### Exercise objective
According to the document section on Jon Stewart and Stephen Colbert, on which channel are their nightly shows broadcast?

*** Opening Document section ***

If ever the American electorate went mad, this is the moment. People have scoured the past for prior insanity but came up short. The 1960s were close, considering Vietnam, the Nixon era and Watergate, not to forget the Generation Gap, a renewal of the Civil War’s “father against son, brother against brother”–not to mention the mothers and daughters in that mix.
But this age of ugly warfare is one that never seems to take a holiday. News coverage in the ‘60s was led by CBS News and Walter Cronkite, setting a standard for civil discourse amid the clamor of demonstrations, disruptions and internecine warfare.
Today, for the first time in televised communications, reasoned coverage like that of CNN steadily loses viewers while you’d think Fox was doing the Lord’s work: the channel of choice now for a generation that went to college but never learned to think, demands instant gratification, and has an attention span of two to three seconds at a whack. Fox is made for the likes them, with its steady drumbeat of vitriol against Democrats, liberals and Obama, all to the tune of “fair and balanced” news reportage.
The saving grace to all this is that their one-sided, vacuous rants lack one important thing–humor. And what better infusion into the dour body politic than Jon Stewart of “The Daily Show” and Stephen Colbert of “The Colbert Report” (last two “t’s” are silent).
Following Glenn Beck’s very self-indulgent grandstanding at the nation’s capital, comic relief is in order. There promises to be a bumper-crop turnout for this event at the same location featuring Stewart, currently the nation’s go-to guy for news that hits home, thanks to his expert lampooning of the stuffed shirts that comprise the political landscape; and Colbert, the faux conservative who accomplishes similar results by posturing from the other side of the political aisle.
If anything can lance the nation’s festering boil, or break the fever of Republican and Tea Party utterance that masquerades as truth, it’s these two from their high horses of comedy. Whatever they do on October 30, it stands to reduce to irrelevance America’s jackanape Reality Show in progress since the election of Obama.
Stewart typically delivers a revelatory expose of American politics merely by asking questions, juxtaposing current political rhetoric with prior statements by the same idiots, and follows it all with quick-witted, incisive barbs.
Colbert has the surface persona of a modern conservative windbag, from which emerges nightly the stupidity of their rhetoric, causing viewers to surmise that were modern Republicans real Republicans– and not the late, lame version–he might be one of them.
Everyone in the public eye is fair game for these merry pranksters, and none is above ridicule. The difference is that rightwingers don’t watch either show or, if they do, they don’t laugh, and for one reason only: they have no sense of humor–which speaks volumes about the paucity of modern conservatism. The litmus test is to view them and note one’s own reaction.
Their event, which is the day before Halloween–meaning just before we all return to the politics that are truly scaring the hell out of us, is teased on their nightly shows (Mondays-Thursdays beginning at 11 p.m. on Comedy Central). Stewart’s “Daily Show” exhibits sample posters for his “March to Restore Sanity,” tweaking the idiocy of Tea Party banners thusly: “I Disagree With You, But I Don’t Think You’re Hitler,” “9/11 Was An Outside Job,” and “I’m Not Afraid of Muslims, Tea Partiers, Socialists, Immigrants, Gun Owners, and Gays–But I Am Kind of Scared of Spiders.”

*** Closing Document section ***
*** Opening Input data ***

Task: estimate the r2SCAN+rVV10 result for BaAgAsS3 (space group C2/m).
Answer: n-type DOS effective mass 0.65 m0, effective density of states at the conduction band edge at room temperature 1.3e+19 per cm³, energy offset of the second conduction band from the first 0.35 eV, hole effective mass mh* 1.3 m0, m*_DOS,h 2.5 m0 and Nv at room temperature 1e+20 per cm³

Q: What does r2SCAN+rVV10 give for orthorhombic Ag2BiInS4 (space group Pmn21)?
A: The n-type DOS effective mass is 0.75 m0, the effective density of states at the conduction band edge at room temperature is 1.6e+19 per cm³, the energy offset of the second conduction band from the first is 0.00 eV, the hole effective mass mh* is 0.98 m0, the m*_DOS,h is 1.0 m0 and the Nv at room temperature is 2.6e+19 per cm³.

Task: estimate the r2SCAN result for monoclinic Rb3Pm2DyO6 (space group C2/m).
Answer: n-type DOS effective mass 1.3 m0, effective density of states at the conduction band edge at room temperature 3.7e+19 per cm³, energy offset of the second conduction band from the first 0.85 eV, hole effective mass mh* 2.8 m0, m*_DOS,h 8.4 m0 and Nv at room temperature 6.1e+20 per cm³

Task: estimate the r2SCAN+rVV10 result for Rb3HoTm2S6 (space group C2/m).
Answer: n-type DOS effective mass 1.3 m0, effective density of states at the conduction band edge at room temperature 3.7e+19 per cm³, energy offset of the second conduction band from the first 0.53 eV, hole effective mass mh* 0.88 m0, m*_DOS,h 1.7 m0 and Nv at room temperature 5.7e+19 per cm³

Q: What does r2SCAN+rVV10 give for C8H20S2Si2 (space group P-1)?
A: The n-type DOS effective mass is 7.2 m0, the effective density of states at the conduction band edge at room temperature is 4.8e+20 per cm³, the energy offset of the second conduction band from the first is 0.01 eV, the hole effective mass mh* is 7.3 m0, the m*_DOS,h is 6.1 m0 and the Nv at room temperature is 3.8e+20 per cm³.

Q: What does r2SCAN give for KBr2F11 (space group I4/mcm)?
A: The n-type DOS effective mass is 3.6 m0, the effective density of states at the conduction band edge at room temperature is 1.7e+20 per cm³, the energy offset of the second conduction band from the first is 0.13 eV, the hole effective mass mh* is 40 m0, the m*_DOS,h is 28 m0 and the Nv at room temperature is 3.7e+21 per cm³.

Q: What does r2SCAN+rVV10 give for Ra2SbI (space group R-3m)?
A: The n-type DOS effective mass is 1.0 m0, the effective density of states at the conduction band edge at room temperature is 2.6e+19 per cm³, the energy offset of the second conduction band from the first is 1.62 eV, the hole effective mass mh* is 3.0 m0, the m*_DOS,h is 9.3 m0 and the Nv at room temperature is 7.1e+20 per cm³.

Q: What does r2SCAN give for tetragonal GdZnAsO (space group P4/nmm)?
A: The n-type DOS effective mass is 0.40 m0, the effective density of states at the conduction band edge at room temperature is 6.3e+18 per cm³, the E(next same-spin CB) − E(lowest CB) is 0.19 eV, the hole effective mass mh* is 0.41 m0, the m*_DOS,h is 2.3 m0 and the Nv at room temperature is 8.5e+19 per cm³.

First-principles data

PET-OMAD-S (machine-learned potential) predicts that MoRh₃Zn₂(110) [#123] (film 6.0 angstroms in thickness) has a surface energy per unit area of 2.20 J/m^2.
PET-OMat-S (machine-learned potential) predicts that V₅Mo₂(100) [#12] (film 9.0 angstroms in thickness) has a surface energy per unit area of 2.87 J/m^2.
mBEEF predicts that the (010) surface of FrZnI3 [Cmc21] (14.7 Å film) (remark: doubtful: it includes the strain energy of another functional's geometry) has a surface energy per unit area of 0.07 J/m^2.
PET-OMat-S (machine-learned potential) gives the (311) facet of purple plague (AuAl₂) [#225] (film 5.4 angstroms in thickness) a surface energy per unit area of 1.28 J/m^2.
DFT (r2SCAN) predicts that ordered GeS₀.₅Te₀.₅(100) [#11] (film 5.8 angstroms in thickness) (remark: doubtful: the cell's symmetry or starting geometry may have kept it from a lower structure) has a surface energy per unit area of 0.12 J/m^2.
DFT (r2SCAN) gives ordered Mg₀.₂₅Cd₀.₅Zn₀.₂₅S(112̄0) [#160] (film 10.0 angstroms in thickness) a surface energy per unit area of 0.49 J/m^2.
optB88-vdW gives the (100) surface of HfO2 [P42/nmc] (3.6 Å film) (remark: doubtful: it includes the strain energy of another functional's geometry) a surface energy per unit area of 1.28 J/m^2.
HSEsol predicts that Ta₅W₆Mo(001) [#71] (film 20.3 angstroms in thickness) (remark: doubtful: it includes the strain energy of another functional's geometry) has a surface energy per unit area of 3.47 J/m^2.
DFT-PBEsol gives ordered In₀.₆Ga₀.₄P₀.₂As₀.₈(010) [#8] (film 8.3 angstroms in thickness) a surface energy per unit area of 0.59 J/m^2.
DFT-PBEsol predicts that the (100) surface of Ba2YTaO6 [I4/m] (5.9 Å film) has a surface energy per unit area of 1.01 J/m^2.
DFT-PBEsol gives Bi₂Pd(110) [#225] (film 11.9 angstroms in thickness) a surface energy per unit area of 0.63 J/m^2.
DFT (r2SCAN) gives Ti₃Cu₄Si₂(101̄0) [#189] (film 15.7 angstroms in thickness) a surface energy per unit area of 2.35 J/m^2.
PET-OMAD-S (machine-learned potential) gives ordered Mg₀.₄Cd₀.₆Te(100) [#5] (film 10.2 angstroms in thickness) a surface energy per unit area of 0.52 J/m^2.
SevenNet-l3i5 (machine-learned potential) predicts that the (110) surface of LaSc2Ni [P4/mmm] (11.4 Å film) has a surface energy per unit area of 0.57 J/m^2.
DFT-PBEsol predicts that SrY₂Te₄(110) [#63] (film 8.3 angstroms in thickness) has a surface energy per unit area of 0.49 J/m^2.
hybrid DFT (HSE06) predicts that the (100) surface of Ca2MoO5 [C2] (4.3 Å film) has a surface energy per unit area of 1.33 J/m^2.
DFT-PBEsol gives Mg₄Rh₃Cu(100) [#139] (film 8.7 angstroms in thickness) a surface energy per unit area of 1.54 J/m^2.
DFT-PBEsol predicts that RaAg₂SnSe₄(001) [#23] (film 8.5 angstroms in thickness) has a surface energy per unit area of 0.27 J/m^2.
DFT (r2SCAN) gives the (10-10) surface of Al5Si [P-62m] (16.9 Å film) a surface energy per unit area of 1.04 J/m^2.
DFT (r2SCAN) predicts that the (100) surface of Pd2PtSn2 [Cmc21] (8.6 Å film) has a surface energy per unit area of 1.23 J/m^2.
DFT (LDA) predicts that KAgF₆(112̄0) [#166] (film 7.7 angstroms in thickness) has a surface energy per unit area of 0.24 J/m^2.
MACE-MPA-0 (machine-learned potential) gives TaNbCo(110) [#69] (film 4.3 angstroms in thickness) a surface energy per unit area of 2.44 J/m^2.
vdW-DF-cx gives HfZrAg(110) [#123] (film 9.0 angstroms in thickness) (remark: doubtful: it includes the strain energy of another functional's geometry) a surface energy per unit area of 2.09 J/m^2.
r²SCAN+SOC gives the (11-20) surface of BaSrPd2P2 [P-3m1] (6.2 Å film) a surface energy per unit area of 0.99 J/m^2.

*** Closing Input data ***

### The answer
Comedy Central